Business & Innovation
The UK is a world-leader in innovation and university-business collaboration, and our comparative advantage derives from excellent research within our world-class universities.
Collaboration with business is a core part of our universities’ work, whether that be sharing knowledge and skills with local businesses, working on major research projects with multinationals or providing incubator space for innovative start-ups.
But Government could facilitate more innovation by opening up new funding and investment opportunities and providing a stable regulatory environment for partnerships to be developed.
Innovation funding and environment
Original, high-quality research within universities underpins innovation in the UK, so it is essential that funding for innovation comes in addition to, not at the expense of, the research budget.
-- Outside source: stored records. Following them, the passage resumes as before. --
We ran r2SCAN on Zn substituting for Cd in CdHgS2 (P-4m2) (1 in 8) and found that its calculated largest energy gap near the Fermi level is 0.642 eV and its calculated highest occupied to lowest unoccupied eigenvalue gap is 0.642 eV.
When a Ge atom occupying a Ga lattice site (site 3 of 3) in ordered Al0.5Ga0.5As (Cm) (site fraction 1/9) is calculated with r2SCAN+rVV10, the calculated largest energy gap near the Fermi level is 0.701 eV and the calculated highest occupied to lowest unoccupied eigenvalue gap is 0.000 eV.
We ran HSE06@PBE on ordered In0.75Al0.25N (P3m1) and found that its calculated largest energy gap near the Fermi level is 1.253 eV and its calculated highest occupied to lowest unoccupied eigenvalue gap is 1.253 eV.
When neutral interstitial H in SZn (P42/mnm) (cell size N_atoms = 32) is calculated with PBEsol, the calculated largest energy gap near the Fermi level is 1.284 eV and the calculated highest occupied to lowest unoccupied eigenvalue gap is 0.314 eV. In the lab, undoped SZn (cubic, F-43m) shows a band gap of 3.8 eV (single crystal).
When Cl substituting for O in delafossite CuInO2 (R-3m) (1 in 14) is calculated with PBE+D3(BJ), the calculated largest energy gap near the Fermi level is 0.270 eV and the calculated highest occupied to lowest unoccupied eigenvalue gap is 0.000 eV.
We ran HSE06 on Hf3GeO8 (P-43m) and found that its calculated largest energy gap near the Fermi level is 5.951 eV and its calculated highest occupied to lowest unoccupied eigenvalue gap is 5.951 eV.
We ran PBEsol on AlAs6Ga5 (Pm) and found that its calculated largest energy gap near the Fermi level is 0.574 eV and its calculated highest occupied to lowest unoccupied eigenvalue gap is 0.574 eV.
We ran PBEsol on Mg2O6SiTi (Cm) and found that its calculated largest energy gap near the Fermi level is 1.990 eV and its calculated highest occupied to lowest unoccupied eigenvalue gap is 1.990 eV.
We ran PBE0 on a neutral O vacancy (next to 1 Ge, 1 Hf and 1 Ti) in HfTiGe2O8 (Immm) (36-atom cell) and found that its calculated largest energy gap near the Fermi level is 3.254 eV and its calculated highest occupied to lowest unoccupied eigenvalue gap is 3.254 eV.
We ran PBE+D3(BJ) on Ga3PAs2 (P3m1) (under +0.5% of biaxial strain in the (0001) plane ({111} on the underlying cubic axes)) and found that its calculated largest energy gap near the Fermi level is 0.557 eV and its calculated highest occupied to lowest unoccupied eigenvalue gap is 0.557 eV.
We ran PBE on a neutral vacancy on the Ge sublattice (site 2 of 2) in ordered Hf0.5Zr0.5GeO4 (I-4) (cell size N_atoms = 24) and found that its calculated largest energy gap near the Fermi level is 3.223 eV and its calculated highest occupied to lowest unoccupied eigenvalue gap is 0.434 eV.
When a two-dimensional (2D) nanosheet of HSi3 is calculated with RPBE, the calculated largest energy gap near the Fermi level is 0.933 eV and the calculated highest occupied to lowest unoccupied eigenvalue gap is 0.933 eV.
When P substituting for Se in Sb4SeS5 (P21/m) (1 in 4) is calculated with PBEsol, the calculated largest energy gap near the Fermi level is 0.869 eV and the calculated highest occupied to lowest unoccupied eigenvalue gap is 0.000 eV.
We ran SCAN on ordered W0.75Mo0.25S1.75Se0.25 (P3m1) and found that its calculated largest energy gap near the Fermi level is 0.892 eV and its calculated highest occupied to lowest unoccupied eigenvalue gap is 0.892 eV.
When a C atom occupying a Ge lattice site (site 4 of 4) in ordered GeS0.5Te0.5 (Cm) (site fraction 1/16) is calculated with HSE06@PBE, the calculated largest energy gap near the Fermi level is 0.603 eV and the calculated highest occupied to lowest unoccupied eigenvalue gap is 0.603 eV.
We ran MS2 on a neutral Ge interstitial in GeSi15 (Cm) (48-atom cell) and found that its calculated largest energy gap near the Fermi level is 0.480 eV and its calculated highest occupied to lowest unoccupied eigenvalue gap is 0.000 eV.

Current public funding for innovation could be made more effective in order to get greater impact from our universities’ excellent research.
In particular, the Higher Education Innovation Fund (HEIF) results in an almost ten-fold return on investment and that return is even greater when focused on the most research-intensive universities. We support Sir Andrew Witty’s proposal to Government that the HEIF be increased to £250 million per year provided this is funded with new money. The cap limiting how much successful universities can receive should also be lifted.
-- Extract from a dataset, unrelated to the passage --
[PBEsol] Y4Co3Cu in Pmm2 (remark: the magnetic order is undecided): max. atomic moment = 0.78 Bohr magnetons, magnetization = 0.00 T, spin polarization ratio at the Fermi energy (absolute value) = 0.00 %, energy of the lowest non-ferromagnetic order relative to the ferromagnetic state = -3 meV per magnetic atom
[r2SCAN] CuTbS₂ in P2₁/c, #14 (remark: 4f moments left out): net magnetization = 0.00 μ_B/atom
[r2SCAN, for the best-conducting or the mean polarisation] Zn₄Zr₅ in P6₃/mcm, #193 (remark: above a zero of ε1 at 0.30 eV that is too damped to count): energy ħω_pl of the lowest plasma resonance (highest-conductivity or mean polarisation) = 15.62 eV
[r2SCAN] ZnMgSi₂P₄ in I4̄, #82: 1/α at 30.4 nm (TDDFT) = 125.2 nm, 1/α at 58.4 nm (TDDFT) = 38.0 nm, reflectivity at 30.4 nm (TDDFT) = 0.15 %, reflectivity at 58.4 nm (TDDFT) = 5.9 %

The Government can also do more to facilitate private and business funding for innovation. At the moment, it is much harder to find ‘proof of concept’ and venture capital funding to take a research idea through to a final product or service in the UK than in the US.
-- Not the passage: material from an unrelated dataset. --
Simulation summary

r2SCAN meta-GGA gives hexagonal BaS3Ti in No. 194 a plasma frequency ω_p of 0.49 eV, an rms Fermi velocity ⟨v_F²⟩^(1/2) of 2.13 ×10⁵ m/s, a ρ_0 × λ of 475 ×10⁻¹⁶ Ω m², a smallest principal plasma frequency of 0.47 eV, a maximum plasma frequency of 0.53 eV and a best-axis ρλ of 437 ×10⁻¹⁶ Ω m². r2SCAN meta-GGA predicts that TcV in No. 221 has a plasma frequency ω_p of 5.44 eV, an rms Fermi velocity ⟨v_F²⟩^(1/2) of 6.90 ×10⁵ m/s and a ρ_0 × λ of 12.4 ×10⁻¹⁶ Ω m².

It is important that the Catapult centres build on excellence in leading universities creating a strong link from research through to commercialisation.
Regulation and tax
A stable regulatory and tax system is essential to providing an environment where universities and businesses have the confidence to invest in long-term relationships.
Introducing regulation around university-business collaboration would be counter-productive, bringing unintended and negative consequences for businesses, investors and universities.
Government tax measures are valuable in supporting early stage companies to develop products and technologies to commercialisation and should be maintained. It would also be helpful for Government to consider how VAT legislation and guidance could be simplified to avoid hindering collaboration between universities and businesses.